ABOUT THIS EXERCISE → According to the news release on the LPN debt rating, how many existing projects did LPN have as of December 2018?

TRIS Rating Assigns “A-/Stable” Rating to Senior Unsecured Debt Worth Up to Bt1,168 Million of “LPN”, Replacing Recent Debt of Up to Bt1,000 Million

Stocks News Thursday April 18, 2019 18:00 —TRIS News Release

TRIS Rating affirms the company rating on L.P.N. Development PLC (LPN) at “A-”. At the same time, TRIS Rating assigns the rating to LPN’s proposed issue of Bt1,168 million in senior unsecured debentures at “A-” (LPN224A). The new issue rating replaces the issue rating previously assigned on 11 March 2019, following LPN’s request to increase the issue size to Bt1,168 million, from up to Bt1,000 million. The proceeds from the debentures will be used to repay short-term debts and for working capital.

The ratings on LPN and its debentures reflect the company’s proven track record with well-accepted brand name in the middle- to low-priced condominium segments, cost competitiveness derived from efficient construction management, and conservative financial policy. The ratings also take into consideration the company’s relatively concentrated product portfolio in terms of product types and price ranges, the cyclicality and competitive environment in the residential property development business, the impact from the introduction of new loan-to-value (LTV) rules by the Bank of Thailand (BOT), and the lingering high household debt which could impact housing demand in the short to medium term.

LPN’s operating revenue ranged between Bt13,000-Bt17,000 million per annum during 2012-2016. Operating revenue dropped sharply to Bt9,648 million in 2017 due mainly to a slowdown in residential property market and rising bank’s rejection rate. Operating revenue grew by 17% year-on-year (y-o-y) to Bt11,294 million in 2018. Revenue from condominium, LPN’s major product, accounted for 80%-90% of total operating revenue. Under TRIS Rating’s base case forecast, LPN’s operating revenues during 2019-2021 will range from Bt12,000 million to Bt15,000 million per annum.

As of December 2018, LPN had 45 existing projects, with the remaining unsold units (including built and un-built units) worth Bt18,000 million. Condominium projects accounted for 84% of unsold value, while landed property projects accounted for the rest. LPN has a backlog worth around Bt10,000 million. Units in the backlog will be delivered to customers during 2019-2020.

LPN’s operating margin held at 19%-20% during 2014-2016. The operating margin dropped to 15%-16% during 2017-2018 because LPN recognized less revenue during the period. The net profit margin was 14%-16% during 2014-2016, but decreased to 11%-12% during 2017-2018. Despite the drop, LPN’s net profit margin remained higher than the industry average of 10%. Going forward, LPN’s profitability may be affected by the intense competition among large property developers and rising land costs. Nonetheless, the company should be able to keep its operating margin at around 15% and net profit margin above 10% over the next three years.

STORED DATA →
An O atom (neighbours Ga at 1.81 Å (which has 4 O), Zn at 1.86 Å (3 O), Zn at 2.03 Å (4 O); 3.14 Å from the defect) at an O vacancy (charge 0; the missing O was bonded to 1 In, 1 Ga and 1 Zn; nearest metals In at 1.6 Å, Ga at 1.7 Å, Zn at 2.2 Å, Zn at 3.0 Å and Ga at 3.6 Å) in am-InGaZnO₄ (1 eV line broadening, absolute energy scale set by the measured peak of ZnO) was studied in r2SCAN with half a core hole (remark: such values missed their lab check; a learned potential made the glass), where its photon energy at which the O K-edge absorption cross section first reaches 0.25 Mb equals 531.85 eV, its O K-edge absorption centroid position in the 528–548 eV window equals 538.98 eV, its energy of the 1st of 3 peaks in the oxygen K-edge X-ray absorption spectrum equals 536.2 eV, its photon energy of O K-edge absorption peak 2 of 3 equals 539.0 eV and its O K-edge XANES peak position (peak 3 of 3) equals 545.0 eV.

TASK OUTPUT → LPN had 45 existing projects as of December 2018.